By default pmflogo3 will use DIC-based letter scaling when there is
'counts' information available (for count-based matrices and word-lists).

You can run ruby pmflogo3.rb without the parameters to get a small
tip about the command-line format (it allows to select
the color scheme or the size of the resulting logo).

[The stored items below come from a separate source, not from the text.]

First-principles data

TaN [P-62m] by SevenNet-0 (machine-learned potential) -> average volume per atom 11.5 Å³ per atom [experimental value: volume = 11.34 Å³/atom (diffraction)]
rutile GeO2 [P42/mnm], +2.25% shear strain between [100] and [001] by rigid-ion Morse (force field) -> lowest zone-centre optic mode frequency (negative when imaginary) 215.0 cm⁻¹
TiBi2PbO6 [R3], +1% equibiaxial strain in (0001) by LDA+U -> hole conductivity effective mass (directional harmonic mean) 0.830 mₑ, energy relative to the unstrained structure 1.871 meV atom⁻¹, ⟨σ∥⟩ (tension positive) 2.112 GPa
Ti2BiKO6 [Fm-3m] by GLLB-SC (remark: doubtful) -> hole conductivity effective mass (directional harmonic mean) 1.441 mₑ
Y2MgO4 [I4/mmm] by r²SCAN -> lattice parameter along the a axis 3.762 angstrom, c-axis lattice parameter 11.77 angstrom, crystal density 5.305 g/cc, average nearest-neighbor distance 2.030 angstrom
Al4As3PO16 [I-4], +3% uniaxial deformation along [001] by HSE06@PBE -> calculated smallest direct gap 6.243 eV
ordered HfS0.5Se1.5, freestanding sheet, under an in-plane biaxial strain of +1.5% by GGA-PBE -> average nearest-neighbor distance 2.642 angstrom, thickness d from the bottommost to the topmost atom 3.206 angstrom, shortest S nearest-neighbour distance 2.565 angstrom, longest S bond length in the first coordination shell 2.568 angstrom
ZrPt4Se10 [P-3m1] by PBE+D3(BJ) -> electronic density of states near the Fermi level (within about 0.4 eV) 0.225 states/eV per atom
CaLi2SiO4 [P3_121], uniaxial ε_[0001] = +2.4%, ε⊥ = 0 by rigid-ion Morse (force field) -> energy relative to the unstrained structure 3.652 meV atom⁻¹, σ (uniaxial, tension positive) 4.319 GPa
CuFe5Se6 [R-3], +1% equibiaxial strain in (0001) by GGA-PBE -> average volume per atom 16.3 Å³ per atom
ordered In0.375Al0.625P [Cm] by optB88-vdW (remark: doubtful: it includes the strain energy of another functional's geometry) -> formation enthalpy -0.54 eV/atom
Mn6K3O13 [C2/m] by PBE+U -> lattice parameter along the a axis 14.98 angstrom, b 3.957 angstrom, c-axis lattice parameter 9.006 angstrom, interaxial angle β in the conventional cell 97.90 deg
2H-SnS2 [P-3m1], +0.5% biaxial strain in the (0001) plane by PBE+D3(BJ) (remark: without LO-TO splitting) -> highest Γ-point phonon frequency 327 cm⁻¹ [experimental value: unstrained SnS2 (P-3m1): highest zone-centre phonon = 339 cm⁻¹ (single crystal, room-temperature far-infrared reflectivity)]
Al2GaP3 [P3m1] by GGA-PBE -> average volume per atom 20.9 Å³ per atom
AgAu3 [Pm-3m], in the Au3Zn lattice by revPBE (remark: doubtful) -> electronic density of states near the Fermi level (within about 0.2 eV) 0.251 states/eV per atom, avg. Fermi velocity vF 10.18 10⁵ m/s
ordered In0.5Ga0.5Sb [P3m1], -2% equibiaxial strain in (10-10) by PET-MAD-S 1.6 (machine-learned potential) -> lowest zone-centre optic mode frequency (negative when imaginary) 39.17 cm⁻¹
C5Si [P3m1] by PBE+D3(BJ) -> mean clamped-ion dielectric constant 6.826, static refractive index n(0) averaged over directions 2.613, Δn (ne − no) -0.022
ordered Ge0.625Si0.375 [P3m1], +1.2% uniaxial deformation along [1-100] by PET-MAD-S 1.6 (machine-learned potential) (remark: without LO-TO splitting) -> highest Γ-point phonon frequency 477 cm⁻¹
SnGeSiO6 [P2] by WC -> electron band mass 0.49 mₑ
trigonal Mg3Sb2 by GGA-PBEsol -> average volume per atom 25.6 Å³ per atom [experimental value: volume = 26.18 Å³/atom (diffraction)]
Fe2O3 [R-3c], +1.6% equibiaxial strain in (0001) by PET-OMat-S (machine-learned potential) -> average volume per atom 10.8 Å³ per atom [experimental value: unstrained Fe2O3 (R-3c): volume = 10.04 Å³/atom (diffraction)]
Mo4InSe8 [F-43m], -1.5% uniaxial strain along [110] by GGA-PBE (remark: doubtful: the cells may differ in a second way, such as a distortion that only some of them made, so their differences needn't come from the stated change) -> maximum site-projected spin moment 0.169 Bohr magnetons
IrPbBaO4 [I4mm] by GGA-PBEsol -> crystal density 9.853 g/cc, average nearest-neighbor distance 2.155 angstrom, lattice parameter along the a axis 3.951 angstrom, c-axis lattice parameter 12.97 angstrom, avg. NN distance at the Pb site (9 neighbors) 2.683 angstrom
TiRuO3 [R3c], at 2.5 GPa by GLLB-SC -> calculated smallest direct gap 1.222 eV
TaTiLaO6 [Pna2_1], -2.25% biaxial strain in (001), no Poisson relaxation by GGA-PBE -> electron band mass 1.70 mₑ
BaSrHfZrO6 [F-43m], +1% biaxial strain in the (001) plane by SevenNet-l3i5 (machine-learned potential) -> energy relative to the unstrained structure 3.147 meV atom⁻¹, ⟨σ∥⟩ (tension positive) 3.337 GPa
GeZr2O6 [C2], +1% uniaxial deformation along [001] by mBJ -> electron band mass 1.91 mₑ
NiPr2B10 [Pbam] by GGA-PBE -> average volume per atom 10.3 Å³ per atom
hexagonal VSi2, -4.5% uniaxial deformation along [11-20] by GGA-PBE -> average strain perpendicular to the loading direction 0.704 %
HfZrMo4N6 [R3], +1.6% biaxial strain in the (0001) plane by revPBE -> electronic density of states near the Fermi level (within about 0.4 eV) 0.461 states/eV per atom
TaS2, freestanding sheet, under an in-plane biaxial strain of +4% by GGA-PBE -> workfunction 5.11 eV
ordered Sn0.25Si0.5Ge0.25O2 [P1] by r2SCAN+D3(BJ)-ATM (remark: doubtful) -> hole conductivity effective mass (directional harmonic mean) 3.284 mₑ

Check if it works correctly by running:
(a) 
  ruby pmflogo3.rb TEST_SP1.pat SP1.png

which should use the TEST_SP1.pat matrix to produce the SP1.png logo using
classic IC scaling.

(b)
  ruby pmflogo3.rb TEST_counts.pwm test.png

which should use the TEST_counts.pwm count matrix to 
produce the test.png motif logo using DIC-based letter scaling.

(c)
  ruby pmflogo3.rb TEST_seqs.txt test.png
or
  ruby pmflogo3.rb TEST_seqs.mfa test.png

to produce the test.png logo using word-lists from
the corresponding txt or multi-fasta file.

(d)
  ruby dpmflogo3.rb TEST_dinucleotide.dpcm test.png
  
will procude dinucleotide logo of the dinucleotide counts matrix.

4) run_chiphorde7.rb script,
which passes the parameters to ChIPHorde and
parses its output to create separate result files.

For example
  ruby run_chiphorde8.rb test 8:10,6:7,6:7 filter yes 1.0 s:TEST_footprint.mfa

will create a series of a three motifs using the following ChIPHorde parameters:
- searching for a strong motif of length 8 to 10, then 6 to 7, then 6 to 7; 
using 'filtering' strategy to exclude the sequences 
with good motif occurrences before the next search iteration,
printing additional info, using ZOOPS segmentation coefficient of 1.0, 
using TEST_footprint.mfa as the non-weighted input data set.

The .log file will contain all information regarding this ChIPHorde run.
Several accompanying files with a self-describing names will be also produced.